The good thing about taking this course in Puerto Galera is you can swap the pool part for a beautiful shallow coral reef. “We’re very lucky in Puerto Galera because the dive sites are so close,” Simon explains. “Some places, you have to travel all day to get to a dive site.” Plus, doing your homework poolside at the resort next door sure beats doing it in a darkened Hong Kong apartment after work.

Dive Time
After getting familiar with the equipment, Simon hooked us up for a shallow water dive to get a feel for it—and even the waters right off the dive shop are teeming with coral. Here we were, on the first day of the trip and we were already spotting clownfish. Scuba!
As training continued we went further afield and farther under water. Our second and third dives took us down to depths of 10 and then 18 meters. We crawled shipwrecks, swam with surgeonfish and practiced navigating with our underwater consoles. This was getting pretty boss. Was that a sea turtle that just whizzed by? Why, yes it was. Scuba!!
But make no mistake, the training did get more difficult as the days progressed. Crucial lessons included how to replace your mask underwater, in case you lose it on a dive—just think how harrowing this would be if some two-bit non-instructor just tossed you in the literal deep end. “When underwater, always be breathing,” says Simon. “This is not a joke. If you hold your breath, your lungs may collapse from the pressure.” …Scuba??

Another World
I used to imagine that diving must feel so free and natural. I was quickly disavowed of that notion. There is nothing “natural” about a human being submerged for prolonged amounts of time. Aside from the whole breathing thing, you also frequently need to re-pressurize your body underwater as your sinus cavities shrink and expand. It doesn’t stop once you are on land. Wearing a wetsuit and underwater pressure keep nitrogen from escaping your body as it ordinarily would. After every dive, you need to allow a rest period for your nitrogen levels to return to normal. Following a long day of diving you may feel groggy and headachy, as your body reaches equilibrium.
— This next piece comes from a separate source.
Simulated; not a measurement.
{"material": "amorphous La₅₅Al₄₀Ta₅ oxide", "family": "amorphous high-κ oxides", "design": {"base": "La", "second": "Ta", "second_percent": 5, "third": "Al", "third_percent": 40, "fourth": null, "fourth_percent": 0, "nitrogen": 0}, "nominal_atomic_percent": {"Al": 15.69, "La": 21.57, "O": 60.78, "Ta": 1.96}, "method": "The learned potential PET-MAD-S 1.6 cooled 6 melts of about 102 atoms (starting temperature 3500 to 4300 K) at 77 to 94 K/ps, with its pressure corrected to DFT's, to 45% of their starting temperature, and then to 300 K in a few ps. r²SCAN+rVV10 then relaxed each glass's atoms and volume at 0 K. Springs kept the hot anions from pairing. So fast a quench leaves more disorder than a real glass has, and the composition may really crystallise or unmix. VASP then calculated the cells in r²SCAN+rVV10 at one k-point, without spin. A learned potential proposes how the ions follow a strain or a field, and directions in which it slides are pinned. That can leave one cell's modulus a fifth too high. The moduli are Voigt's averages, an upper bound. Neighbours are counted within 1.32 times the cation's usual distance to its three nearest anions, and their means are over the cations. The mean bond length averages each kind of bond's median. The formation energy is from the elements' crystals and molecules, with no correction. The electrons' responses are plain r²SCAN's. The spectrum is of independent electrons on a finer mesh, with the empty bands raised by HSE06's shift. Tauc's line is fitted where α is 30,000 to 200,000 per cm, and no gap is given where it ends well below the cells' lowest transitions. The index is at 633 nm, from ε∞ in a finite field, with that spectrum's dispersion.", "check_against_measurements": {"summary": "Against measurements on dense films and bulk glasses of oxides and oxynitrides, this method's mean error, and its root-mean-square error in a change, were: density 1% low and 5% (45 cases); Young's modulus 18% low and 21% (29 cases); index 1% high and 3% (34 cases); dielectric constant κ 3% low and 37% (76 cases); Tauc gap 13% low and 23% (31 cases, and 1 with no value). Over amorphous materials of all sorts, they were 1% high and 2% for 50 bond lengths, and 1% high and 13% for 53 coordination numbers. No formation energy or thermal conductivity was compared.", "properties": {"density": {"bar": "met", "least_change_taken_as_resolved": "12%"}, "Young's modulus": {"bar": "missed, with an error in a change of 21% (23% among films), against a bar of 11% and 64% for predicting no change", "least_change_taken_as_resolved": "26%"}, "refractive index": {"bar": "missed, with an error in a change of 4.1% among films, against a bar of 3.5% and 19% for predicting no change", "least_change_taken_as_resolved": "7%"}, "dielectric constant κ": {"bar": "missed, with an error in a change of 37% (45% among films), against a bar of 15% and 90% for predicting no change", "least_change_taken_as_resolved": "57%"}, "Tauc gap": {"bar": "missed, with an error in a change of 23%, against a bar of 9% and 39% for predicting no change", "least_change_taken_as_resolved": "26%"}, "mean bond length": {"bar": "missed, with an error in a change of 2.7% among films, against a bar of 2% and 22% for predicting no change", "least_change_taken_as_resolved": "4%"}, "mean coordination number": {"bar": "missed, with an error in a change of 13% (15% among films), against a bar of 10% and 69% for predicting no change", "least_change_taken_as_resolved": "17%"}}}, "known_limit": "In the comparison with measurements, five of nine films with much La or Zr had a calculated κ of 1.6 to 1.8 times the measured one, though two of LaLuO₃ had a third too little. So a rise in κ that comes from adding either may not be real.", "density_g_per_cm3": {"mean": 5.368, "standard_error": 0.04, "cells": 6}, "youngs_modulus_gpa": {"mean": 90.186, "standard_error": 4.451, "cells": 5}, "refractive_index": {"mean": 1.933, "standard_error": 0.009, "cells": 4}, "static_dielectric_constant": {"mean": 19.403, "standard_error": 0.627, "cells": 4}, "tauc_gap_ev": {"mean": 5.383, "standard_error": 0.031, "cells": 4}, "mean_coordination": {"mean": 5.746, "standard_error": 0.049, "cells": 6}, "mean_bond_length_angstrom": {"mean": 2.261, "standard_error": 0.007, "cells": 6}, "formation_energy_ev_per_atom": {"mean": -3.526, "standard_error": 0.006, "cells": 6}, "neighbours": {"Al": {"O": {"number": 4.083, "median_distance_angstrom": 1.763}}, "La": {"O": {"number": 6.947, "median_distance_angstrom": 2.495}}, "O": {"Al": {"number": 1.054, "median_distance_angstrom": 1.763}, "La": {"number": 2.465, "median_distance_angstrom": 2.495}, "Ta": {"number": 0.188, "median_distance_angstrom": 1.976}}, "Ta": {"O": {"number": 5.833, "median_distance_angstrom": 1.976}}}, "spectrum": {"note": "Near and below the gap it includes the defect states that so fast a quench leaves.", "photon_energy_ev": [4.4, 4.9, 5.4, 5.9, 6.4, 6.9, 7.4, 7.9, 8.4], "epsilon_2": [0.0, 0.001, 0.049, 0.354, 1.235, 2.587, 3.552, 3.728, 3.749]}, "notes_on_the_results": {"remarks": ["Cell 2 gave no elastic constants. They came out unstable, which this method's noise can cause.", "HSE06's highest filled and lowest empty levels at Γ, which may be a defect's, lie 5.20, 5.25, 4.98, 5.03 eV apart in the cells. It puts the six levels on each side of the gap 1.13 eV further apart, on average, than r²SCAN does.", "Tauc's line is fitted to the cells' mean r²SCAN spectrum of independent electrons, raised by that much, where α is 30,000 to 200,000 cm⁻¹. α first reaches 10,000 cm⁻¹ at 5.55 eV and 100,000 cm⁻¹ at 6.20 eV.", "The cells' own indices are 1.927, 1.911, 1.950, 1.943, and those cells' mean density is 5.385 g/cm³."]}, "run_times": ["melt and quench on the learned potential PET-MAD-S 1.6, 6 runs (102 atoms): 4,656 to 5,280 s each on 4 vCPUs (AMD EPYC, Intel Xeon).", "r²SCAN+rVV10 relaxation in VASP, 6 runs (102 atoms): 448 to 593 s each on 16 vCPUs (AMD EPYC, Intel Xeon).", "r²SCAN response to a field in VASP, 4 runs (102 atoms): 1,648 to 3,226 s each on 16 vCPUs (AMD EPYC, Intel Xeon).", "r²SCAN+rVV10 force constants in VASP, 4 runs (102 atoms): 711 to 1,425 s each on 16 vCPUs (AMD EPYC, Intel Xeon).", "r²SCAN+rVV10 elastic constants in VASP, 5 runs (102 atoms): 1,350 to 2,717 s each on 16 vCPUs (AMD EPYC, Intel Xeon).", "HSE06 levels in VASP, 4 runs (102 atoms): 279 to 649 s each on 16 vCPUs (AMD EPYC, Intel Xeon).", "r²SCAN optical spectrum in VASP, 4 runs (102 atoms): 865 to 1,693 s each on 16 vCPUs (AMD EPYC, Intel Xeon).", "r²SCAN+rVV10 elastic constants in VASP, with no result: 1,499 s on 16 vCPUs (Intel Xeon)."]}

Plainly, we humans are not meant to exist undersea. To do so for even a brief period of time requires a mixture of technology, careful planning and education. But this is also why diving is so beautiful. The world under the sea is a land truly alien to us, and visiting it is akin to walking in space (I assume). It’s an experience like no other, and well worth ticking off your list. Do it with a careful and thoughtful instructor who cares about your education (and your well-being!) and you’ll appreciate it all the more. Yes, dive, my friends, and see the other side of the world. Scuba!